Alison Atkin featured on the University news in brief website.

Alison Atkin featured on the Department of Archaeology news website.

The story has also been sent to local and regional press, so if we make it into any of those I will be sure to post an update.

This week, while I was in contact with the press office at the University… of Sheffield (gee, it can get confusing with all of the universities involved in this post, although I am pretty certain you figured out which one I meant based on context, since Penny University doesn’t have a press office – other than me in my back room) one of their staff members pointed out an unintended link between the name I have chosen for this podcast and website and the University of Sheffield.  I really should have picked up on this, since I know my University history, but somehow it slipped through the gaps in my grey-matter.  What is the link you ask?

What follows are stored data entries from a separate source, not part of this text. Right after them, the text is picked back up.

RhO(hfac)* dissociation to RhO* + hfac* on the (211) face of rhodium, hfac: hexafluoroacetylacetonate by optB88-vdW//rev-vdW-DF2 (remark: the same calculation in rev-vdW-DF2 missed its lab check; the barrier may be too low, as DFT didn't follow the whole path; the saddle is mainly another motion than the bond's breaking) => energy barrier for the surface reaction from the adsorbed initial state 0.60 eV
In2O3 (amorphous), O atom (bonded to 4 In; 2.99 Å from the defect) at interstitial H (charge -1; as H on metal; nearest metals In at 1.9 Å, In at 2.0 Å, In at 2.8 Å, In at 2.8 Å and In at 3.3 Å) by HSE06 on r2SCAN geometries (remark: such values missed their lab check; a learned potential made the glass; usually not the lowest form at this charge) => electric quadrupole coupling constant C_Q of the O-17 nucleus 1.31 MHz
Cu3Pd (Pm-3m), (001) APB, fault vector 1/2[110] by DFT-r2SCAN (remark: rough) => excess volume per unit fault area, ΔV/A -0.03 Å
InGaZnO4 (indium gallium zinc oxide) (P2/m), N_i center, Ga and Zn ordered in rows, charge +1, spin 1, about Cs symmetry, nucleus: O with 1 Zn at 2.00 Å and 3 In at 2.14 to 2.17 Å, 2.84 Å from the atom with the most spin, mean of 2 alike by DFT-HSE06 (remark: this charge is never the stable one) => integrated p spin density inside the atomic PAW sphere 0.022 electrons
AlMe3 adsorbed on hydroxylated bixbyite Y2O3(111), with 3.1 bridging OH per nm², adsorbed as the whole molecule, 0.52 per square nanometre by r2SCAN+rVV10 => Bader net charge on the adsorbed molecule or its fragments -0.01 e, adsorption-induced change in vacuum level, ΔE_vac 0.47 eV
decomposition step of surface-bound cyclic CH(O)CHCH2CH2CHCH to cyclic CH(O)CHCH2CHCHCH plus adsorbed H on Ir(111) by rev-vdW-DF2 (remark: not checked against measurements) => surface reaction energy ΔE, each adsorbate in its own cell -0.71 eV
TaSi2 (tantalum disilicide) (P6222), copper diffusing by the vacancy mechanism, occupying the Ta lattice site, associated with a missing Ta atom by PBEsol on r2SCAN geometries (remark: the same calculation in r2SCAN missed its lab check; an upper bound) => diffusion activation energy at constant vacancy concentration 5.26 eV
polar orthorhombic (Pca21) HfO2, in-plane cell vectors of the polar phase's (101) plane scaled by +2% biaxial strain, own orientation of lowest energy by r2SCAN+rVV10 => average effective coordination number of Hf 6.7, mean bond length around Hf 2.143 Å, average effective coordination number of O 3.4, mean bond length around O 2.143 Å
Calculated properties

Formula & Space group & System & Functional & Remark & Electron affinity [eV] \\
\hline
(11$\bar{2}$0)-oriented CsRhSe$_{2}$ surface & P$\bar{3}$m1 & thickness t = 9.7 Å & HISS & - & 2.32 \\
(100)-oriented AgBiF$_{2}$S surface & Cmcm & thickness t = 3.8 Å & GGA-PBEsol & - & 3.39 \\
(100)-oriented ordered In$_{0.5}$Ga$_{0.25}$Al$_{0.25}$Te surface & I$\bar{4}$2m & thickness t = 4.1 Å & HSE & - & 4.49 \\
calcium metavanadate (CaV$_{2}$O$_{6}$) & C2/c & (001)-oriented surface, thickness t = 8.3 Å & HSE & - & 3.64 \\
FrPbSb & C2/m & (110) surface, 8.6 Å film & r2SCAN+SOC & - & 3.02 \\
(110)-oriented AsCs$_{2}$F$_{6}$Rb surface & Fm$\bar{3}$m & thickness t = 6.6 Å & HSE & - & 0.96 \\
(11$\bar{2}$0)-oriented FeINaO$_{6}$ surface & P312 & thickness t = 10.0 Å & vdW-DF2 & doubtful & 6.82 \\
silicon(IV) sulfide (SiS$_{2}$) & - & slab cut parallel to the (010) plane, approximately 12 Å thick & TASK & - & 3.62 \\
Br$_{6}$Cu$_{2}$Sn & - & neutral V$_\text{Br}$ center in a sheet, cell size N$_{atoms}$ = 36 & HSE & - & 5.53 \\
KTaN2 & I-42d & (110) surface, 8.2 Å film & GGA-PBEsol & - & 2.59 \\
(110)-oriented Ag$_{2}$CdS$_{2}$Se$_{2}$Si surface & Fmm2 & thickness t = 8.5 Å & r²SCAN & - & 5.26 \\
(100)-oriented AgSnTe$_{3}$Y surface & P2$_{1}$/m & thickness t = 8.5 Å & HISS+SOC & - & 3.58 \\
HfZr2SiC4 & P3m1 & (11-20) surface, 8.6 Å film & GGA-PBEsol & - & 2.68 \\
(11$\bar{2}$0)-oriented Al$_{2}$Ga$_{2}$NP$_{3}$ surface & P3m1 & thickness t = 5.5 Å & PBEsol+D3 & - & 4.20 \\
Pb4Se3Te & Imm2 & (100) surface, 9.3 Å film & DFT-LDA & - & 4.21 \\
Ge$_{2}$PtS$_{2}$Te$_{2}$ & - & neutral Ge$_\text{Pt}$ center in a sheet, cell size N$_{atoms}$ = 35 & GGA-PBEsol & - & 5.07 \\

Within r²SCAN, orthorhombic LiY3Ga (space group No. 63) is found to have an energy of formation of -0.29 eV/atom.
Within RPBE against the same mixture relaxed again, SrCoGe3 (space group I4mm) (compare: mixture) is found to have an energy in RPBE above the mixture of its competing phases of -11 meV per atom.
Within DD-r²SCANH, monoclinic Ca5P8 (space group No. 12) is found to have an excess of the least direct gap over the band gap by DD-r2SCANH of 0.03 eV.
Ag2HgGeTeS3 (space group Cm) was studied in r²SCAN+rVV10, harmonic, where its lowest phonon among the waves that double the cell (negative if imaginary) by r2SCAN equals 18 cm⁻¹, its highest phonon at Γ without the LO shift by r2SCAN equals 377 cm⁻¹, its lowest optical phonon at Γ (negative if imaginary) by r2SCAN equals 15 cm⁻¹, its mean phonon frequency by r2SCAN equals 155 cm⁻¹, its zero-point energy by r2SCAN equals 28.8 meV per atom and its ratio of the lowest phonon gap's upper edge to its lower (1 if there is no gap) by r2SCAN equals 1.08.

{"formula": "Fe6Ge2N", "sg": "No. 123", "xc": "DFT-r2SCAN", "electrons per atom (filled shells, N 2p)": 4.3, "band centre from the Fermi level (filled shells, N 2p) [eV]": -6.84}
{"formula": "C14 Laves phase ScTc2", "sg": "P63/mmc", "xc": "DFT-r2SCAN", "electrons per atom (filled shells, Sc 3d)": 1.8, "band centre from the Fermi level (filled shells, Sc 3d) [eV]": -1.85, "electrons per atom (filled shells, Tc 4d)": 6.1, "band centre from the Fermi level (filled shells, Tc 4d) [eV]": -2.65}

Simulation summary

MgRbBr3 in P4/mbm
functional: r2SCAN+rVV10
V/N: 29.5 Å3/atom

BaLi4N2 in Pmmm
functional: DFT (r2SCAN)
V/N: 14.9 Å3/atom

BeBa2Si3 in Imm2
functional: r2SCAN+rVV10
V/N: 24.3 Å3/atom

BaLi2Br4 in I-42m
functional: r2SCAN+rVV10
V/N: 28.3 Å3/atom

Well, the University of Sheffield is actually sometimes referred to as the Penny University!  This nickname comes from the origin of the University, which was founded with donations of pennies from the local steel and factory workers.  The aspiration was to establish a University that would benefit all members of society.  There is a great publicity poster from the campaign for a University charter, which sets out their intentions.  It reads:

The Proposed University Building

You should support the University because:

  1. The UNIVERSITY will be for the people.
  2. The UNIVERSITY will bring the highest education within the reach of the child of the working man.
  3. The UNIVERSITY will help the local industries.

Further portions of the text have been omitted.